• **What this exercise asks**:
1 - Decide whether each of these statements agrees with the passage on rental car companies, answering yes or no and quoting the deciding words exactly: (a) Hotel stocks rose more on average than cruise operator stocks over the last year. (b) Hertz has put off filing its 10K financial report. (c) The number of players in the sector has doubled over the past decade.
2 - According to the passage on rental car companies, by what average percentage are shares of the six major U.S. airlines up in the last year?

• **Provided passage**:
[Start of section]
The category, dominated by the three big players Hertz, Avis and Enterprise, finds itself grappling with an inability to increase profitability from their oversize fleets, while improving their operations to meet the changing needs of travelers.
The disparity in returns between the two publicly traded rental car stocks, Hertz and Avis, and other travel-related stocks is eye opening.
Shares of the six major U.S. airlines are up an average 66 percent in the last year. Over the same time frame, cruise operator stocks have jumped an average 42 percent, online travel sites an average 40 percent, and hotels an average 28 percent. ( Tweet this. )
By comparison, Avis stock is up just 4 percent, while Hertz is down more than 25 percent in the last year. In addition, Hertz has delayed filing its 10K financial report to review its internal records for fiscal years 2011 through 2013.
The industry's struggles are happening despite consolidation in the sector, where the number of players has been cut in half over the past decade.
[End of section]
• **Source material**:
[Start of section]
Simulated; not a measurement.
{"series": "Al(CH2CHCH2)(C2H5)2*, on the clean faces of conductors", "what_changes": "the face", "about": "These values are gathered from the members' own records, and the series may have further members that aren't given here. A pair of members is compared in the methods that have both. The methods disagree on it if two put it in opposite orders, each by more than any stated margin, and it's otherwise too close to tell if one is within that margin. Signs are counted likewise. A percentage is null where the mean size is within the margin. Agreement between methods doesn't show that they're right.", "quantities": [{"quantity": "the energy of Al(CH2CHCH2)(C2H5)2(g) → Al(CH2CHCH2)(C2H5)2*, in eV", "methods_and_checks": ["Plane-wave PAW DFT. rev-vdW-DF2 made the structures and vibrations, from starts that learned potentials proposed, and r²SCAN+rVV10, optB88-vdW and RPBE are single points on those structures. optB88-vdW is close kin to rev-vdW-DF2, so their agreement shows little, and RPBE has no dispersion, so it binds large fragments too weakly. A star marks what is adsorbed. Each fragment is alone in its cell on a clean face, where a film that grows is crowded and rough. Energies are electronic, with no zero-point energy unless they say so. Against 9 binding energies of H, O and small molecules on Ru, Rh and Ir, derived from measurements, the mean absolute error was 0.33 eV (29% of the mean size) in rev-vdW-DF2, 0.49 (43%) in r²SCAN+rVV10, 0.33 (29%) in optB88-vdW and 0.29 (25%) in RPBE. In rev-vdW-DF2, all of them were too strong. RPBE's error is mostly that of NH₃ and two alkanes, which it binds too weakly or not at all. In rev-vdW-DF2, 7 differences between them of over 0.2 eV (0.61 on average) were 25% off, and 100% had the right sign. So rev-vdW-DF2 missed our pass mark (0.2 eV and 25%, with differences under 50% off and 85% right in sign). Trends between faces are barely tested. No measured case had a halogen, a precursor or a large ligand, or was on Mo or a compound. In all 26 whole reactions that were checked against tabulated enthalpies (of metal halides, carbonyls and RuO₄), all four methods put the way from the gaseous precursor to the film too far uphill, by a mean 1.6 to 1.9 eV a molecule (47% to 57% of the mean size). Their spread doesn't show this error, and how it's shared among the steps is unknown."], "members": [{"member": "CoAl(110)", "rev-vdW-DF2": -2.85, "r²SCAN+rVV10": -3.08, "optB88-vdW": -2.75, "RPBE": -1.21}, {"member": "IrAl(110)", "rev-vdW-DF2": -2.94, "r²SCAN+rVV10": -3.39, "optB88-vdW": -2.77, "RPBE": -1.14}, {"member": "NiAl(110)", "rev-vdW-DF2": -1.49, "r²SCAN+rVV10": -1.72, "optB88-vdW": -1.48, "RPBE": 0.12}, {"member": "RhAl(110)", "rev-vdW-DF2": -2.36, "r²SCAN+rVV10": -2.68, "optB88-vdW": -2.25, "RPBE": -0.56}], "agreement": {"margin": 0.05, "all methods but RPBE": {"on_each_member's_sign": {"agree": 4, "disagree": 0}, "on_each_pair's_order": {"agree": 5, "disagree": 0, "too_close_to_tell": 1}}, "all methods": {"on_each_member's_sign": {"agree": 3, "disagree": 1}, "on_each_pair's_order": {"agree": 5, "disagree": 1}}, "r²SCAN+rVV10 against rev-vdW-DF2": {"on_each_member's_sign": {"agree": 4, "disagree": 0}, "on_each_pair's_order": {"agree": 6, "disagree": 0}, "mean_difference": -0.308, "mean_absolute_difference_as_percent_of_the_mean_size": 12.8, "mean_absolute_difference_in_changes_between_members_as_percent_of_their_mean_size": 15.5}, "optB88-vdW against rev-vdW-DF2": {"on_each_member's_sign": {"agree": 4, "disagree": 0}, "on_each_pair's_order": {"agree": 5, "disagree": 0, "too_close_to_tell": 1}, "mean_difference": 0.0975, "mean_absolute_difference_as_percent_of_the_mean_size": 4.0, "mean_absolute_difference_in_changes_between_members_as_percent_of_their_mean_size": 10.1}, "RPBE against rev-vdW-DF2": {"on_each_member's_sign": {"agree": 3, "disagree": 1}, "on_each_pair's_order": {"agree": 5, "disagree": 1}, "mean_difference": 1.71, "mean_absolute_difference_as_percent_of_the_mean_size": 71.1, "mean_absolute_difference_in_changes_between_members_as_percent_of_their_mean_size": 15.1}}}]}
[End of section]
• **Outputs in order**:
1 -
(a) No: "cruise operator stocks have jumped an average 42 percent, online travel sites an average 40 percent, and hotels an average 28 percent"
(b) Yes: "Hertz has delayed filing its 10K financial report"
(c) No: "the number of players has been cut in half over the past decade"

2 - 66 percent